=== Task brief ===
One part of the entries below is wanted: the lines from the one containing "[r2SCAN-D4//PBE0-D3(BJ)] gas-phase reaction" through the one containing "[CCSD(T)//PBE0-D3(BJ)] gas-phase reaction". Write those out exactly and nothing else.

=== Information supplied ===

———

r2SCAN+rVV10 predicts that a full inhibitor layer of N,N-dimethylaniline (bound by PhNMe2 → C8H10N* + ½ H2) on clean W(110) surface (1.48 nm² cell, 2.0 molecules per nm²) has a ⟨d(C–W)⟩ for bonds to the surface of 2.40 angstrom, a ⟨d(N–W)⟩ for bonds to the surface of 2.20 angstrom, an average Bader charge on each molecule's largest adsorbed fragment of -1.87 e and a μ_cell(inhibited) − μ_cell(uninhibited), positive for the positive end outward of 1.83 e Å.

First-principles data

formula  system  theory  remark  ¹¹⁵In isotropic hyperfine coupling constant [MHz]  smallest-magnitude principal value of the ¹¹⁵In hyperfine tensor [MHz]  principal hyperfine parameter Aii of ¹¹⁵In (second largest in magnitude) [MHz]  largest-magnitude eigenvalue of the In-115 hyperfine matrix [MHz]
amorphous InGaZnO4  In atom (neighbours O at 2.11, 2.11, 2.12 and 2.17 Å; nearest metal Zn at 3.06 Å; 2.14 Å from the defect) at an O vacancy (charge +1; the missing O was bonded to 2 In, 1 Ga and 1 Zn; nearest metals In at 2.1 Å, In at 2.2 Å, Ga at 2.4 Å, Zn at 2.5 Å and In at 3.2 Å)  DFT (r2SCAN)  not checked against measurements; a learned potential made the glass; this method's Ga and In couplings were 30 to 70% too small in two measured radicals; the isotropic part lacks core polarization; this form is never the stable one in HSE06  1323  1275  1280  1416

Hf2TiNi2 (space group Immm) by DFT-PBEsol → heat of formation -0.3 eV/atom
FePd6Cu2 (space group Fmmm) by MACE-MPA-0 (machine-learned potential) → heat of formation -0.1 eV/atom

[RPBE on r2SCAN geometries] Ta in Im-3m, coherent twin boundary on (112), after sliding sideways from the ideal structure, under 2% compressive biaxial strain in the plane (remark: not checked against measurements): fault energy = 237 mJ/m²
[r2SCAN-D4//PBE0-D3(BJ)] gas-phase reaction P(NEtMe)3 → P(NEtMe)2 + NEtMe (remark: not checked against measurements): bond dissociation enthalpy at 298 K = 252.3 kJ/mol
[CCSD(T)//PBE0-D3(BJ)] gas-phase reaction Si(OiPr)4 → Si(OH)(OiPr)3 + propene (remark: not checked against measurements): activation enthalpy at 298 K (one step) = 256.7 kJ/mol
[r2SCAN on r2SCAN+rVV10 geometries] bare, unpassivated amorphous InGaZnO4, In atom (bonded to 2 C and N, and to O of the surface) of intact adsorbed (3-dimethylaminopropyl)dimethylindium, θ = 0.86 nm⁻² (remark: one small patch, and a learned potential made the glass; partly dissociated, with a bond stretched by over 18%; at best metastable, as a reacted form is lower): Bader charge of In (ground state) = 1.40 e, Bader charge of In (with the core hole, counting its charge) = 1.77 e, adsorbate's gain of Bader electrons with the core hole (which overstates the charge transfer) = 0.17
O-deficient site (V_O) with 2 H added, close to the a-Al₂O₃/a-InGa₃Zn₂O₈ interface, within non-crystalline InGa₃Zn₂O₈, 0.3 Å from interface no. 1
functional: HSE06
remark: one site in one model; includes a wider rearrangement of the stack; a lower structure may be missing; the passivant doesn't stay bonded at the defect; a nearby site is lower; a lower state of another sort isn't counted; an unsure charge correction; its depth differs with its charge; not checked against measurements
binding energy (positive if bound) relative to 2 separate atoms of interstitial H 5.5 Å into the amorphous InGa3Zn2O8 (Fermi level at the VBM of amorphous InGa3Zn2O8): -2.28 eV
binding energy (positive if bound) relative to 2 separate atoms of interstitial H 5.5 Å into the amorphous InGa3Zn2O8 (Fermi level at mid-gap of amorphous InGa3Zn2O8): -2.28 eV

Computed values

1. BaYAu (P4/nmm): r2SCAN V/N 34 A^3/atom
2. Sn4AuPd3Ba2 (P-4m2, tetragonal): r2SCAN V/N 25 A^3/atom
3. NpPbF6 (Fm-3m, cubic): r2SCAN+U V/N 25 A^3/atom
4. RbScC2O6 (C2/c, monoclinic): r2SCAN V/N 13 A^3/atom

Ru2FeSn (Fm-3m, No. 225) / MACE-MPA-0 (machine-learned potential) / volume 15.2 Å³ per atom [observed: volume 14.91 Å³/atom (diffraction)]
MoRuPt4Si6 (Pm, No. 6), under +3.38% shear between [010] and [001] / RPBE / density of states within about 0.4 eV of the Fermi level 0.290 states/eV per atom
ScGe2SbTe5 (P3m1, No. 156), +3% equibiaxial strain in (0001) / rev-vdW-DF2 / hole mass (harmonic mean over directions) 0.123 m_e / energy relative to the unstrained cell 12.34 meV/atom / mean in-plane stress, positive in tension 2.196 GPa
Y3Si6N11 (P4bm, No. 100), uniaxially strained by -1% along [001] / MACE-MPA-0+D3(BJ) (machine-learned potential) / volume 11.7 Å³ per atom
MoRu (P-6m2, No. 187) / PET-MAD-S 1.6 (machine-learned potential) / energy of formation 0.08 eV per atom
ordered Sn0.25Ge0.75 (P-6m2, No. 187), +2% equibiaxial strain in (0001) / r²SCAN / lattice constant a 4.257 Å / lattice constant c 13.59 Å / density 5.241 g/cm³ / mean distance to the nearest neighbour 2.510 Å / shortest distance from Sn to its first shell of neighbours 2.624 Å / longest distance from Sn to its first shell of neighbours 2.847 Å
ordered AlAs0.5Sb0.5 (P3m1, No. 156) / LDA / hole mass (harmonic mean over directions) 0.234 m_e / shear modulus (Hill average) 35.47 GPa / Young's modulus (Hill average) 89.66 GPa / elastic constant C11 114.9 GPa / elastic constant C12 41.55 GPa
rock-salt hafnium monocarbide (Fm-3m, No. 225) / WC / density of states within about 0.2 eV of the Fermi level 0.143 states/eV per atom / shear modulus (Hill average) 191.0 GPa / Young's modulus (Hill average) 458.8 GPa / elastic constant C11 541.9 GPa / elastic constant C12 113.0 GPa / elastic constant C44 176.7 GPa [observed: shear modulus 179 GPa (ceramic, 298 K, self-bonded sintered compact), Young's modulus 414 GPa, C11 500 GPa, C12 114 GPa (B1 NaCl, 298 K), C44 180 GPa]
2H-copper(I) aluminate, +2.4% biaxial strain parallel to (0001), zero out-of-plane strain / r²SCAN / static permittivity 9.2 [observed: unstrained CuAlO2 (R-3m): static permittivity 9.3 (single crystal, in the basal plane, infrared reflectance and fringe fit)]
SiWO5 (Pm, No. 6) / GGA-PBEsol / lattice constant a 5.004 Å / lattice constant b 3.259 Å / lattice constant c 6.283 Å / density 5.117 g/cm³ / mean distance to the nearest neighbour 1.740 Å / β of the conventional cell 112.4 °
SrLa2Ni2O7 (I4/mmm, No. 139) / PBE+U / energy of formation -2.59 eV per atom
Mo3CrN4 (P-3m1, No. 164), uniaxially strained by +1.6% along [1-100] / PBE+rVV10L / density of states within about 0.2 eV of the Fermi level 0.575 states/eV per atom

When AlInRh2Fe2Ti2 [P-4m2, tetragonal] is calculated with HSE03 (remark: doubtful), the calculated Eg is 0.8 eV.
We ran PBEsol+DMFT on NiZr3O [Cmcm, orthorhombic] (-1% uniaxial deformation along [100]) and found that its max. long-lived d moment (PM state) is 0.055 μ_B, its largest unscreened (instantaneous) d-shell local moment is 1.060 μ_B and its quasiparticle mass enhancement is 1.058.
We ran r2SCAN+D3(BJ) on SnZrTe4 [Cmc2_1, orthorhombic] (+1.5% uniaxial deformation along [010]) and found that its atomic volume is 32 Å3/atom.
We ran DFT-PBEsol on ScSmP2 [R-3m, rhombohedral] and found that its crystal density is 5.154 g cm⁻³, its mean distance to the closest neighbouring atom is 2.711 Å, its unit cell dimension a is 3.890 Å, its c is 18.98 Å and its average Sm-site bond length (6 nearest neighbors) is 2.824 Å.
When SnZn3 [Pm-3m] (on the lattice of SnNi3) is calculated with DFT-PBEsol, the N(E) within ~0.2 eV of EF is 0.227 states/eV per atom, the Fermi-surface average of vF is 17.21 10⁵ m/s, the polycrystalline shear modulus in the Voigt-Reuss-Hill approximation is 72.37 GPa, the Young's modulus (Voigt–Reuss–Hill average) is 201.3 GPa, the elastic stiffness constant C11 is 461.2 GPa and the elastic stiffness constant C12 is 229.5 GPa.
When PtRu3 [Imm2, orthorhombic] (at the lattice parameters of Ru3Ni) is calculated with DFT (r2SCAN), the mean distance to the closest neighbouring atom is 2.579 Å and the average Pt-site bond length (12 nearest neighbors) is 2.633 Å.
When ordered SnS0.25Se0.75 [C2/m, monoclinic] (-2.4% uniaxial deformation along [001]) is calculated with DFT (LDA), the calculated Eg is 0.0 eV. Experiment gives unstrained SnS0.25Se0.75 (alloy, Pnma) a band gap of 0.94 eV (300 K).
When Si3CSe8 [C2, monoclinic] is calculated with DFT (r2SCAN), the atomic volume is 29 Å3/atom.
When Ni4PtCo [Pm, monoclinic] is calculated with EAM (force field), the polycrystalline shear modulus in the Voigt-Reuss-Hill approximation is 71.10 GPa, the Young's modulus (Voigt–Reuss–Hill average) is 189.9 GPa, the isotropic Poisson ratio (VRH) is 0.335, the vL (polycrystal) is 4.904 km/s, the S-wave velocity of the polycrystalline material is 2.441 km/s and the θD from the mean sound velocity is 363.0 K.
We ran DFT-PBEsol on Ni4Ru3Al [Pmmm] (+1.5% biaxial strain in the (001) plane) and found that its atomic volume is 12 Å3/atom.
When BeCd6Te7 [R3] is calculated with PBEsol+D3, the calculated Eg is 1.0 eV.
We ran DFT-PBEsol on NiCo [Pmma, orthorhombic] and found that its unit cell dimension a is 3.975 Å, its b-axis length is 2.435 Å, its c is 4.289 Å, its crystal density is 9.409 g cm⁻³, its mean distance to the closest neighbouring atom is 2.422 Å and its shortest Co–neighbor distance in the first coordination shell is 2.419 Å.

DFT results

r2SCAN gives the monoclinic RbV₄O₁₀ (0 0 1) surface (C2/m, #12) a work function of 5.34 eV.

{"formula": "yttrium manganese cobalt oxide (Y₂MnCoO₆)", "sg": "P6̄m2", "case": "(112̄0) biaxial strain, ε = -2%", "xc": "PBEsol", "remark": "not the ground state", "c lattice constant [Å]": 11.05}
{"formula": "hafnium zirconium oxide (Hf₃ZrO₈)", "sg": "P4̄2m", "case": "(001) biaxial strain, ε = +0.5%", "xc": "PET-MAD-S 1.6 (machine-learned potential)", "E(ε) − E(0) [meV atom⁻¹]": 0.991, "average in-plane normal stress (+ tensile, − compressive) [GPa]": 2.888}
{"formula": "hafnium oxide (HfO₂)", "sg": "Pbcn", "xc": "PBE", "remark": "doubtful", "reciprocal of the direction-averaged inverse hole effective mass [m_0]": 2.700}
{"formula": "zirconium molybdenum nitride (ZrMoN₂)", "sg": "R3̄m", "xc": "PBEsol", "average volume per atom [Å³/atom]": 10.7}
{"formula": "TaWCO", "sg": "P3m1", "case": "in the TaWCN lattice", "xc": "PBE", "average nearest-neighbor distance ⟨dNN⟩ [Å]": 1.991, "⟨d⟩ from the O site to its 4 NNs [Å]": 2.166}
{"formula": "BiAlPAs", "sg": "P3m1", "xc": "SevenNet-0 (machine-learned potential)", "formation enthalpy [eV atom⁻¹]": -0.18}
{"formula": "beta-SrSi₂", "sg": "I4₁/amd", "xc": "PBE", "density ρ [g/cm^3]": 3.465, "average nearest-neighbor distance ⟨dNN⟩ [Å]": 2.624, "lattice parameter a [Å]": 4.460, "c lattice constant [Å]": 13.86, "average first-shell bond length around the Si site [Å]": 2.335, "lab value": "density = 3.51 g/cm³ (α-ThSi2 type, high-pressure high-temperature synthesised form, X-ray diffraction), a = 4.429, c = 13.842 Å (diffraction)"}
{"formula": "Ge3Si", "sg": "P3m1", "case": "-1.5% biaxial strain in the (0001) plane", "xc": "PBEsol", "average volume per atom [Å³/atom]": 21.6}
{"formula": "Ge₃Si₃N₈", "sg": "R3", "case": "under biaxial strain of +2.25% in the (0001) plane, other dimensions fixed", "xc": "PBE", "E(ε) − E(0) [meV atom⁻¹]": 17.45, "average in-plane normal stress (+ tensile, − compressive) [GPa]": 11.27}
{"formula": "wurtzite GaAs", "xc": "PBEsol", "average volume per atom [Å³/atom]": 22.7, "lab value": "GaAs (F-43m): volume = 22.59 Å³/atom (diffraction)"}
{"formula": "intermetallic Ni₃Fe", "sg": "Pmmn", "case": "under biaxial strain of +3% in the (001) plane, other dimensions fixed", "xc": "PBE", "average nearest-neighbor distance ⟨dNN⟩ [Å]": 2.523, "min. Ni–1NN distance [Å]": 2.522, "longest center-to-vertex distance in the Ni coordination polyhedron [Å]": 2.612}
{"formula": "In3P2Sb", "sg": "P3m1", "xc": "PBE+D3", "calculated band gap Eg [eV]": 0.00}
Simulation summary

With r2SCAN meta-GGA, we obtain for Ca2LaInS4 (P2/m) (+2.4% biaxial strain in the (001) plane) a distance from indium to the furthest atom in its first coordination sphere of 3.124 Å and a lattice strain Δd/d0 of the (001) planes of -2.659 %.
With LDA (VWN), we obtain for SnIrSe₄ (P2/m) (in the unit cell of IrSnS₄) a DOS near EF (about ±0.2 eV) of 0.338 states/eV per atom.
Calculations on Cu₃LiNa₂C₆ (R32) with HSE06 hybrid DFT yield a theoretical direct band gap of 2.887 eV.
Calculations on Zn₂AuEu₂Sb₃ (P6₃/mmc) (P = 0.5 GPa) with CHGNet 0.3.0 (machine-learned potential) yield a volume of 26.5 Å³/atom.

Calculations on Li$_2$SrO$_2$ [Pnma] with hybrid DFT (HSE06) yield a theoretical least direct gap of 5.75 eV.
Calculations on Pb2Cd(PO4)2 [C2/c] with r2SCAN+rVV10 yield a theoretical least direct gap of 4.58 eV.
Calculations on orthorhombic GeS [Pnma] with hybrid DFT (HSE06) yield a theoretical least direct gap of 1.70 eV. In experiments on it, the smallest direct gap is 1.7 eV (single crystal, 20 K, photoreflectance).
Calculations on Na$_2$Cu$_4$S$_3$ [C2/m] with hybrid DFT (HSE06) yield a theoretical least direct gap of 0.78 eV.
Calculations on In$_2$SiSe$_3$ [P$\bar{1}$] with hybrid DFT (HSE06) yield a theoretical least direct gap of 0.95 eV.
Calculations on CaTiCl$_6$ [R$\bar{3}$] with hybrid DFT (HSE06) yield a theoretical least direct gap of 3.33 eV.
Calculations on Sm3CF5 [R3m] with DFT (r2SCAN) (remark: 4f levels left out) yield a theoretical least direct gap of 1.65 eV.
With hybrid DFT (HSE06), we obtain for CaTiBr$_6$ [C2] a theoretical least direct gap of 2.64 eV.
With hybrid DFT (HSE06), we obtain for Ba$_2$Bi$_2$O$_5$ [P2$_1$/c] a theoretical least direct gap of 2.96 eV.
Calculations on BaAsO2I [Cmcm] with hybrid DFT (HSE06) yield a theoretical least direct gap of 3.93 eV.
Calculations on Ca$_2$H$_2$S$_3$ [P$\bar{3}$m1] with DFT (r2SCAN) yield a theoretical least direct gap of 3.86 eV.
With DFT (r2SCAN), we obtain for BaMgH4 [Cmcm] a theoretical least direct gap of 3.13 eV.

With r2SCAN meta-GGA, we obtain for nitrogen at the selenium position (6-fold site) in Ti3Se4 in P6_3/m (with 12.5% nitrogen) a lattice parameter a of 9.774 Å, a length of lattice vector c of 3.384 Å, an average distance from the dopant site to its 6 nearest neighbors of 2.318 Å and a relative change in mean atomic volume of -7.744 %.

With SG4, we obtain for Hf10Pd5Pt in Cm (two solute atoms far from each other) a DOS within ~0.4 eV of EF of 0.767 states/eV per atom.

Calculations on phosphorus at the selenium position in CuTeSe in P2_13 (with 25% phosphorus) with v2-sregTM yield a DOS within ~0.4 eV of EF of 0.636 states/eV per atom.

Calculations on a (101) film of Cu2Al5 (about 8 Å thick, with Co for the outermost Cu) with DFT (PBEsol) yield a magnetic moment of 0.1 Bohr magnetons per atom.

With rev-vdW-DF2, we obtain for an isolated sheet of Mo2S3Te (remark: doubtful) a conduction band minimum below the vacuum level of 4.8 eV.

Calculations on an isolated sheet of Pd3NiSe8 in C2/m (1 layer thick) with rVV10 yield a VBM depth below vacuum of 5.5 eV.

Calculations on the (001) facet of Pd4As in P-42_1c (slab thickness = 11.3 Å) with DFT-LDA yield a calculated bandgap energy of 0.0 eV.

Calculations on osmium at the iron position in MnFePt4Ga2 in P4/mmm (1 of 4 replaced) with r2SCAN meta-GGA yield a degree of spin polarisation around EF of -19.78 % and a largest on-site spin moment of 4.093 μ_B.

Calculated properties

transition-state theory on optB88-vdW//r²SCAN+rVV10 (no better than guessing on published processes) run on bare TiN(100) versus amorphous SiO2 with 4.1 OH per nm², initial uptake of dicarbonyl(cyclopentadienyl)cobalt with no inhibitor, precursor gas at 10 Pa (remark: r2SCAN+rVV10 missed its lab check on sticking probabilities; first steps on ideal surfaces, not a film's selectivity; one patch of a glass that a learned potential made; the slab has a lower form; this approach missed its lab check on selectivity; uptake on SiO2 may be too low; uptake on TiN(100) may be too high) finished: log10 of the uptake rate on TiN(100) over that on SiO2 at 150 °C = 14.1, log10 of the uptake rate on TiN(100) over that on SiO2 at 250 °C = 12.3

Calculated properties

(112̄0) ordered Cd₀.₅Hg₀.₅Te surface (P3m1, No. 156), slab thickness = 4.6 Å; PBEsol; ionisation energy 5.37 eV
Sc₂SeTe₂, neutral tellurium monovacancy (6-fold site) in a sheet, 35-atom simulation cell; PBEsol (remark: doubtful); ionisation energy 5.08 eV
Sn2Ge2SeTe3 (Pm), sheet, 1 layer; HSE06@PBE (remark: doubtful: the step to a band edge, which was taken from another method's bands, may not hold here); ionisation energy 4.04 eV
(100) K₅Sr₂Bi₃ surface (I4/mmm, No. 139), slab thickness = 11.5 Å; PBEsol; ionisation energy 2.69 eV
Al2NP (P3m1), (11-20) surface, 7.0 Å film; SCAN; ionisation energy 5.56 eV
InGa₅Te₅Se (Cm, No. 8), freestanding sheet, thickness 1 layer; HSE06@PBE (remark: doubtful); ionisation energy 5.48 eV
(112̄0) Sn₂GeSeTe₂ surface (P3m1, No. 156), slab thickness = 8.7 Å; r2SCAN; ionisation energy 4.89 eV
(001) monoclinic PbCrO₄ surface, slab thickness = 6.9 Å; AM05 (remark: doubtful); ionisation energy 7.20 eV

Calculated properties

MoGeSi (I4mm, #107); r2SCAN; crystal density: 7.672 g/cm3; average distance from each atom to its closest neighbor: 2.615 Å; lattice constant a: 3.260 Å; c: 8.009 Å; ⟨d⟩ from the Mo site to its 12 NNs: 2.759 Å
Mg5InZn (P4/mmm); r2SCAN; crystal density: 3.237 g/cm3; average distance from each atom to its closest neighbor: 2.870 Å; lattice constant a: 4.548 Å; c: 7.484 Å; ⟨d⟩ from the Zn site to its 8 NNs: 2.758 Å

Simulation summary

compound & symmetry & system & theory & remark & maximum zone-center phonon frequency (no LO-TO splitting) [1/cm] & experiment \\
\hline
BaZnGa & P63/mmc & on the lattice of SrZnGa & GGA-PBEsol & without LO-TO splitting & 190 & - \\
InLiS2 & P-3m1, trigonal & - & GGA-PBEsol & without LO-TO splitting & 346 & InLiS2 (Pna21): highest zone-centre phonon = 400 cm⁻¹ (at room temperature, by infrared reflectivity, on a single crystal) \\
CdCs2GeS4 & I-4, tetragonal & - & MACE-MPA-0 (machine-learned potential) & without LO-TO splitting & 330 & - \\
NiAs-type NbS & - & - & LDA & without LO-TO splitting & 408 & - \\
GaB3P2Sb2 & Cmm2, orthorhombic & - & GGA-PBEsol & without LO-TO splitting & 634 & - \\
ordered In0.8Al0.2P0.2Sb0.8 & R3m, rhombohedral & - & GGA-PBEsol & without LO-TO splitting & 314 & - \\
PNO2F6 & Cmmm & at 2 GPa & r2SCAN+D3(BJ) & without LO-TO splitting & 2461 & - \\
PbInSb & P63mc, hexagonal & - & r²SCAN & without LO-TO splitting & 118 & - \\
alpha-GeTe & R3m & +1% uniaxial strain along [1-100] & MACE-MPA-0 (machine-learned potential) & without LO-TO splitting & 139 & unstrained GeTe (rhombohedral, R3m): highest zone-centre phonon = 140 cm⁻¹ (A1 mode, Raman) \\
tetragonal HfSrO3 & - & +2% (001) biaxial strain & GGA-PBEsol & without LO-TO splitting & 810 & - \\
YNaSeTe & I212121, orthorhombic & - & r²SCAN & without LO-TO splitting & 226 & - \\
β-V2O5 & - & -1.2% (001) biaxial strain & HSE06+D3(BJ) & without LO-TO splitting & 1164 & unstrained V2O5 (P21/m): highest zone-centre phonon = 1017 cm⁻¹ (powder, Raman spectroscopy) \\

———

=== Solution to this exercise ===
[r2SCAN-D4//PBE0-D3(BJ)] gas-phase reaction P(NEtMe)3 → P(NEtMe)2 + NEtMe (remark: not checked against measurements): bond dissociation enthalpy at 298 K = 252.3 kJ/mol
[CCSD(T)//PBE0-D3(BJ)] gas-phase reaction Si(OiPr)4 → Si(OH)(OiPr)3 + propene (remark: not checked against measurements): activation enthalpy at 298 K (one step) = 256.7 kJ/mol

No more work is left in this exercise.